As you can see when it reaches January the 19th in the year 2038 it fails at 03:14:07.

$ perl year2038.pl
Tue Jan 19 03:14:01 2038
Tue Jan 19 03:14:02 2038
Tue Jan 19 03:14:03 2038
Tue Jan 19 03:14:04 2038
Tue Jan 19 03:14:05 2038
Tue Jan 19 03:14:06 2038
Tue Jan 19 03:14:07 2038
Fri Dec 13 20:45:52 1901
Fri Dec 13 20:45:52 1901
Fri Dec 13 20:45:52 1901

I tested the same script on a modern Mac Book running Big Sur (MacOS 11.2.1) and it works as expected but all versions before OS X 10.6 Snow Leopard will have the year 2038 problem.

% perl year2038.pl
Tue Jan 19 03:14:01 2038
Tue Jan 19 03:14:02 2038
Tue Jan 19 03:14:03 2038
Tue Jan 19 03:14:04 2038
Tue Jan 19 03:14:05 2038
Tue Jan 19 03:14:06 2038
Tue Jan 19 03:14:07 2038
Tue Jan 19 03:14:08 2038
Tue Jan 19 03:14:09 2038
Tue Jan 19 03:14:10 2038

Windows

Microsoft has offered a 64-bit version of Windows since Windows XP Professional 64-bit was released in 2005. Microsoft also made changes in their Visual Studio C compilers to fix the problem which means that if your applications are compiled with Visual Studio 8 or later for the 64-bit architecture, the 2038 problem is fixed by default (Visual Studio 2003 contained __time64_t function but it had to be specifically used or the 32-bit version would still be used).

MySQL

Many web sites use WordPress and MySQL. MySQL has been shown to have an issue with the 2038 problem in that the database’s built-in functions like TIMESTAMP will return 0 after 03:14:07 UTC on 19 January 2038. This can be fixed by using DATETIME rather than TIMESTAMP but if a table has already been created it will need to be modified. In reality most sites that use MySQL will have been upgraded by 2038 but there is a small chance some may fail.

C Programming

Any program written in C/C++ could suffer from the Year 2038 problem. This is because most C programs use a standard time library that provides a number of functions for converting, displaying and calculating time values (usually via a variable of type time_t which was a 32-bit signed integer on 32-bit systems, and 64-bit signed integer on 64-bit systems). However, if a programmer writing code on a 64-bit platform explicitly casts a variable of type time_t to another variable which happens to be a 32-bit signed integer they will still have the issue. There is also a problem if you change the definition of the time_t data type without understanding how the code interoperates with other programs that has not been changed or data that has already been stored. For example, if you change time_t to an unsigned 32-bit integer, which would extend the range to 2106 but will have an issue manipulating date/time data previously stored using dates prior to 1970, as these are represented by negative numbers.

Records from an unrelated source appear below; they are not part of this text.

Relaxed structures: GeSb4Te7

A uniaxial stress strained GeSb4Te7 along [1-100]. Positive strain is tensile. The atoms and the rest of the lattice relaxed, so that the only stress is the imposed one.

GeSb4Te7 (P-3m1), relaxed in LDA (VASP):
{"group": "P-3m1", "cell": {"a": 4.242, "c": 23.018}, "sites": [["Ge", "1a", 0, 0, 0], ["Sb", "2d", "1/3", "2/3", 0.1569], ["Sb", "2d", "1/3", "2/3", 0.4153], ["Te", "1b", 0, 0, 0.5], ["Te", "2c", 0, 0, 0.2312], ["Te", "2d", "1/3", "2/3", 0.6593], ["Te", "2d", "1/3", "2/3", 0.9285]]}

GeSb4Te7 (P-3m1), +0.8% uniaxial strain along [1-100], relaxed in r2SCAN+rVV10 (our DFT code):
{"group": "C2/m", "cell": {"a": 7.454, "b": 4.263, "c": 23.987, "beta": 90.26}, "sites": [["Ge", "2a", 0, 0, 0], ["Sb", "4i", 0.1665, 0.5, 0.1529], ["Sb", "4i", 0.1669, 0.5, 0.4176], ["Te", "2c", 0, 0, 0.5], ["Te", "4i", 0.0002, 0, 0.2235], ["Te", "4i", 0.1665, 0.5, 0.9303], ["Te", "4i", 0.1667, 0.5, 0.6533]]}

GeSb4Te7 (P-3m1), +0.8% uniaxial strain along [1-100], relaxed in rVV10 (our DFT code):
{"group": "C2/m", "cell": {"a": 7.643, "b": 4.371, "c": 23.858, "beta": 90.25}, "sites": [["Ge", "2a", 0, 0, 0], ["Sb", "4i", 0.1668, 0.5, 0.4156], ["Sb", "4i", 0.1668, 0.5, 0.1571], ["Te", "2c", 0, 0, 0.5], ["Te", "4i", 0.0003, 0, 0.2289], ["Te", "4i", 0.1665, 0.5, 0.9282], ["Te", "4i", 0.1667, 0.5, 0.6565]]}

GeSb4Te7 (P-3m1), +0.8% uniaxial strain along [1-100], relaxed in LDA (VASP):
{"group": "C2/m", "cell": {"a": 7.404, "b": 4.234, "c": 22.949, "beta": 90.27}, "sites": [["Ge", "2a", 0, 0, 0], ["Sb", "4i", 0.1667, 0.5, 0.4153], ["Sb", "4i", 0.1668, 0.5, 0.1569], ["Te", "2c", 0, 0, 0.5], ["Te", "4i", 0.0002, 0, 0.2313], ["Te", "4i", 0.1666, 0.5, 0.9285], ["Te", "4i", 0.1667, 0.5, 0.6593]]}

GeSb4Te7 (P-3m1), +1.6% uniaxial strain along [1-100], relaxed in r2SCAN+rVV10 (our DFT code):
{"group": "C2/m", "cell": {"a": 7.513, "b": 4.256, "c": 23.902, "beta": 90.52}, "sites": [["Ge", "2a", 0, 0, 0], ["Sb", "4i", 0.1664, 0.5, 0.153], ["Sb", "4i", 0.1671, 0.5, 0.4176], ["Te", "2c", 0, 0, 0.5], ["Te", "4i", 0.0004, 0, 0.2236], ["Te", "4i", 0.1664, 0.5, 0.9303], ["Te", "4i", 0.1667, 0.5, 0.6533]]}

GeSb4Te7 (P-3m1), +1.6% uniaxial strain along [1-100], relaxed in rVV10 (our DFT code):
{"group": "C2/m", "cell": {"a": 7.703, "b": 4.365, "c": 23.777, "beta": 90.5}, "sites": [["Ge", "2a", 0, 0, 0], ["Sb", "4i", 0.1669, 0.5, 0.4156], ["Sb", "4i", 0.1669, 0.5, 0.1573], ["Te", "2c", 0, 0, 0.5], ["Te", "4i", 0.0006, 0, 0.229], ["Te", "4i", 0.1663, 0.5, 0.9281], ["Te", "4i", 0.1668, 0.5, 0.6566]]}

GeSb4Te7 (P-3m1), +1.6% uniaxial strain along [1-100], relaxed in LDA (VASP):
{"group": "C2/m", "cell": {"a": 7.462, "b": 4.227, "c": 22.876, "beta": 90.53}, "sites": [["Ge", "2a", 0, 0, 0], ["Sb", "4i", 0.1668, 0.5, 0.4152], ["Sb", "4i", 0.1669, 0.5, 0.157], ["Te", "2c", 0, 0, 0.5], ["Te", "4i", 0.0004, 0, 0.2313], ["Te", "4i", 0.1664, 0.5, 0.9284], ["Te", "4i", 0.1668, 0.5, 0.6594]]}

GeSb4Te7 (P-3m1), +2.4% uniaxial strain along [1-100], relaxed in r2SCAN+rVV10 (our DFT code):
{"group": "C2/m", "cell": {"a": 7.572, "b": 4.25, "c": 23.816, "beta": 90.77}, "sites": [["Ge", "2a", 0, 0, 0], ["Sb", "4i", 0.1662, 0.5, 0.1532], ["Sb", "4i", 0.1674, 0.5, 0.4175], ["Te", "2c", 0, 0, 0.5], ["Te", "4i", 0.0005, 0, 0.2238], ["Te", "4i", 0.1662, 0.5, 0.9302], ["Te", "4i", 0.1667, 0.5, 0.6534]]}

GeSb4Te7 (P-3m1), +2.4% uniaxial strain along [1-100], relaxed in rVV10 (our DFT code):
{"group": "C2/m", "cell": {"a": 7.764, "b": 4.359, "c": 23.696, "beta": 90.74}, "sites": [["Ge", "2a", 0, 0, 0], ["Sb", "4i", 0.167, 0.5, 0.1574], ["Sb", "4i", 0.167, 0.5, 0.4155], ["Te", "2c", 0, 0, 0.5], ["Te", "4i", 0.0008, 0, 0.2292], ["Te", "4i", 0.1661, 0.5, 0.928], ["Te", "4i", 0.1668, 0.5, 0.6566]]}

GeSb4Te7 (P-3m1), +2.4% uniaxial strain along [1-100], relaxed in LDA (VASP):
{"group": "C2/m", "cell": {"a": 7.521, "b": 4.22, "c": 22.801, "beta": 90.78}, "sites": [["Ge", "2a", 0, 0, 0], ["Sb", "4i", 0.1669, 0.5, 0.4152], ["Sb", "4i", 0.167, 0.5, 0.1571], ["Te", "2c", 0, 0, 0.5], ["Te", "4i", 0.0007, 0, 0.2314], ["Te", "4i", 0.1663, 0.5, 0.9284], ["Te", "4i", 0.1668, 0.5, 0.6594]]}

GeSb4Te7 (P-3m1), +2.4% uniaxial strain along [1-100], other dimensions held, relaxed in r2SCAN+rVV10 (our DFT code):
{"group": "C2/m", "cell": {"a": 7.573, "b": 4.27, "c": 24.069, "beta": 90.0}, "sites": [["Ge", "2a", 0, 0, 0], ["Sb", "4i", 0.1618, 0.5, 0.8479], ["Sb", "4i", 0.1697, 0.5, 0.5818], ["Te", "2c", 0, 0, 0.5], ["Te", "4i", 0.0057, 0, 0.2219], ["Te", "4i", 0.1623, 0.5, 0.348], ["Te", "4i", 0.168, 0.5, 0.0693]]}

GeSb4Te7 (P-3m1), +2.4% uniaxial strain along [1-100], other dimensions held, relaxed in rVV10 (our DFT code):
{"group": "C2/m", "cell": {"a": 7.765, "b": 4.378, "c": 23.941, "beta": 90.0}, "sites": [["Ge", "2a", 0, 0, 0], ["Sb", "4i", 0.1638, 0.5, 0.8433], ["Sb", "4i", 0.1686, 0.5, 0.5841], ["Te", "2c", 0, 0, 0.5], ["Te", "4i", 0.0039, 0, 0.2278], ["Te", "4i", 0.1633, 0.5, 0.3445], ["Te", "4i", 0.1672, 0.5, 0.0717]]}

GeSb4Te7 (P-3m1), +2.4% uniaxial strain along [1-100], other dimensions held, relaxed in LDA (VASP):
{"group": "C2/m", "cell": {"a": 7.522, "b": 4.241, "c": 23.022, "beta": 90.0}, "sites": [["Ge", "2a", 0, 0, 0], ["Sb", "4i", 0.164, 0.5, 0.8435], ["Sb", "4i", 0.1684, 0.5, 0.5844], ["Te", "2c", 0, 0, 0.5], ["Te", "4i", 0.0039, 0, 0.2301], ["Te", "4i", 0.1635, 0.5, 0.3417], ["Te", "4i", 0.1674, 0.5, 0.0714]]}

What is actually going to happen?

If we fast forward to the 19th January 2038 at 3:14:07 what will actually transpire? Almost all modern processors are now 64-bit systems running 64-bit software and so these systems will not suffer the problem.  Of those that aren’t fixed many more will be upgraded in the next decade. Additionally, many issues that are going to happen will occur long before time as if they store future dates that stretch beyond 2038 they will need to be fixed as and when the issues are found. Many web servers are currently 32-bit Linux systems, but 17 years is a long time for a web server to remain static and so my guess would be that many of these will also be upgraded.

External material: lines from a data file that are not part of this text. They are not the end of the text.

Relaxed structures: Mg3CdZn2Se6

One point defect at a time was put into Mg3CdZn2Se6: Mg vacancy (site 2 of 3); Se vacancy (site 2 of 6); Mg-on-Zn antisite (site 2 of 2). The perfect cell has 36 atoms. Its lattice was held, and the atoms relaxed.

Mg3CdZn2Se6 (P3m1), relaxed in r2SCAN (VASP):
{"group": "P3m1", "cell": {"a": 4.155, "c": 20.436}, "sites": [["Cd", "1a", 0, 0, 0.9978], ["Mg", "1a", 0, 0, 0.5003], ["Mg", "1c", "2/3", "1/3", 0.1748], ["Mg", "1c", "2/3", "1/3", 0.8263], ["Se", "1a", 0, 0, 0.3742], ["Se", "1a", 0, 0, 0.8683], ["Se", "1b", "1/3", "2/3", 0.2168], ["Se", "1b", "1/3", "2/3", 0.5426], ["Se", "1c", "2/3", "1/3", 0.0492], ["Se", "1c", "2/3", "1/3", 0.7002], ["Zn", "1b", "1/3", "2/3", 0.3369], ["Zn", "1b", "1/3", "2/3", 0.6627]]}

A neutral Mg vacancy (site 2 of 3) in Mg3CdZn2Se6 (P3m1), 36-atom cell, spin-polarized, relaxed in r2SCAN (VASP):
{"group": "P31m", "cell": {"a": 7.196, "c": 20.436}, "sites": [["Cd", "3c", 0, 0.6707, 0.0078], ["Mg", "1a", 0, 0, 0.8248], ["Mg", "2b", "1/3", "2/3", 0.1701], ["Mg", "2b", "1/3", "2/3", 0.8273], ["Mg", "3c", 0, 0.6665, 0.4981], ["Se", "1a", 0, 0, 0.3011], ["Se", "1a", 0, 0, 0.9503], ["Se", "2b", "1/3", "2/3", 0.2977], ["Se", "2b", "1/3", "2/3", 0.9537], ["Se", "3c", 0, 0.3325, 0.4552], ["Se", "3c", 0, 0.3346, 0.7834], ["Se", "3c", 0, 0.667, 0.6249], ["Se", "3c", 0, 0.6865, 0.1347], ["Zn", "3c", 0, 0.3341, 0.663], ["Zn", "3c", 0, 0.3361, 0.3337]]}

A neutral Mg vacancy (site 2 of 3) in Mg3CdZn2Se6 (P3m1), 36-atom cell, spin-polarized, relaxed in PBEsol (VASP):
{"group": "P31m", "cell": {"a": 7.171, "c": 20.38}, "sites": [["Cd", "3c", 0, 0.6714, 0.0092], ["Mg", "1a", 0, 0, 0.8251], ["Mg", "2b", "1/3", "2/3", 0.1695], ["Mg", "2b", "1/3", "2/3", 0.8286], ["Mg", "3c", 0, 0.6665, 0.4975], ["Se", "1a", 0, 0, 0.2969], ["Se", "1a", 0, 0, 0.9514], ["Se", "2b", "1/3", "2/3", 0.2975], ["Se", "2b", "1/3", "2/3", 0.9559], ["Se", "3c", 0, 0.3324, 0.454], ["Se", "3c", 0, 0.3352, 0.7832], ["Se", "3c", 0, 0.6671, 0.6254], ["Se", "3c", 0, 0.6966, 0.1354], ["Zn", "3c", 0, 0.3316, 0.3324], ["Zn", "3c", 0, 0.3343, 0.6627]]}

A neutral Se vacancy (site 2 of 6) in Mg3CdZn2Se6 (P3m1), 36-atom cell, relaxed in r2SCAN (VASP):
{"group": "P31m", "cell": {"a": 7.196, "c": 20.436}, "sites": [["Cd", "3c", 0, 0.3335, 0.004], ["Mg", "3c", 0, 0.3072, 0.4908], ["Mg", "3c", 0, 0.6641, 0.8235], ["Mg", "3c", 0, 0.6712, 0.1791], ["Se", "1a", 0, 0, 0.782], ["Se", "2b", "1/3", "2/3", 0.4582], ["Se", "2b", "1/3", "2/3", 0.7775], ["Se", "3c", 0, 0.3265, 0.6185], ["Se", "3c", 0, 0.3363, 0.1344], ["Se", "3c", 0, 0.6664, 0.9503], ["Se", "3c", 0, 0.6763, 0.3065], ["Zn", "1a", 0, 0, 0.3694], ["Zn", "1a", 0, 0, 0.6624], ["Zn", "2b", "1/3", "2/3", 0.3372], ["Zn", "2b", "1/3", "2/3", 0.656]]}

A neutral Se vacancy (site 2 of 6) in Mg3CdZn2Se6 (P3m1), 36-atom cell, relaxed in PBEsol (VASP):
{"group": "P31m", "cell": {"a": 7.171, "c": 20.38}, "sites": [["Cd", "3c", 0, 0.3336, 0.0041], ["Mg", "3c", 0, 0.3, 0.49], ["Mg", "3c", 0, 0.6634, 0.8237], ["Mg", "3c", 0, 0.6715, 0.1794], ["Se", "1a", 0, 0, 0.7817], ["Se", "2b", "1/3", "2/3", 0.4588], ["Se", "2b", "1/3", "2/3", 0.7764], ["Se", "3c", 0, 0.3261, 0.6184], ["Se", "3c", 0, 0.3367, 0.134], ["Se", "3c", 0, 0.6665, 0.9513], ["Se", "3c", 0, 0.677, 0.3077], ["Zn", "1a", 0, 0, 0.3674], ["Zn", "1a", 0, 0, 0.662], ["Zn", "2b", "1/3", "2/3", 0.3384], ["Zn", "2b", "1/3", "2/3", 0.6548]]}

A neutral Mg-on-Zn antisite (site 2 of 2) in Mg3CdZn2Se6 (P3m1), 36-atom cell, relaxed in r2SCAN (VASP):
{"group": "P31m", "cell": {"a": 7.196, "c": 20.436}, "sites": [["Cd", "3c", 0, 0.3327, 0.003], ["Mg", "1a", 0, 0, 0.662], ["Mg", "3c", 0, 0.3363, 0.4985], ["Mg", "3c", 0, 0.6656, 0.8266], ["Mg", "3c", 0, 0.6671, 0.1737], ["Se", "1a", 0, 0, 0.4582], ["Se", "1a", 0, 0, 0.7866], ["Se", "2b", "1/3", "2/3", 0.4556], ["Se", "2b", "1/3", "2/3", 0.7836], ["Se", "3c", 0, 0.3336, 0.1322], ["Se", "3c", 0, 0.3449, 0.6243], ["Se", "3c", 0, 0.6659, 0.9519], ["Se", "3c", 0, 0.6676, 0.2995], ["Zn", "1a", 0, 0, 0.3378], ["Zn", "2b", "1/3", "2/3", 0.3357], ["Zn", "2b", "1/3", "2/3", 0.6633]]}

A neutral Mg-on-Zn antisite (site 2 of 2) in Mg3CdZn2Se6 (P3m1), 36-atom cell, relaxed in PBEsol (VASP):
{"group": "P31m", "cell": {"a": 7.171, "c": 20.38}, "sites": [["Cd", "3c", 0, 0.3327, 0.003], ["Mg", "1a", 0, 0, 0.6615], ["Mg", "3c", 0, 0.3364, 0.4986], ["Mg", "3c", 0, 0.6654, 0.8271], ["Mg", "3c", 0, 0.6671, 0.1737], ["Se", "1a", 0, 0, 0.4576], ["Se", "1a", 0, 0, 0.7866], ["Se", "2b", "1/3", "2/3", 0.455], ["Se", "2b", "1/3", "2/3", 0.7832], ["Se", "3c", 0, 0.3336, 0.1314], ["Se", "3c", 0, 0.3468, 0.6246], ["Se", "3c", 0, 0.6659, 0.9528], ["Se", "3c", 0, 0.6675, 0.2999], ["Zn", "1a", 0, 0, 0.3373], ["Zn", "2b", "1/3", "2/3", 0.3355], ["Zn", "2b", "1/3", "2/3", 0.6633]]}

The biggest issue may be embedded systems that are difficult to upgrade. They are used in many transportation systems such as stability control systems or ABS brakes in cars.  Some of these systems are in infrastructure such as power stations and may be more difficult to fix but hopefully the time remaining will be enough to plan these changes. Even so not all these embedded systems rely on precise dates. Time will tell whether this will be bigger issue than the Millennium bug or receive the same publicity but hopefully over the next decade companies will start to test their systems and check what needs to be changed and we won’t need the successor to Leonard Nimoy making videos warning of impending disaster.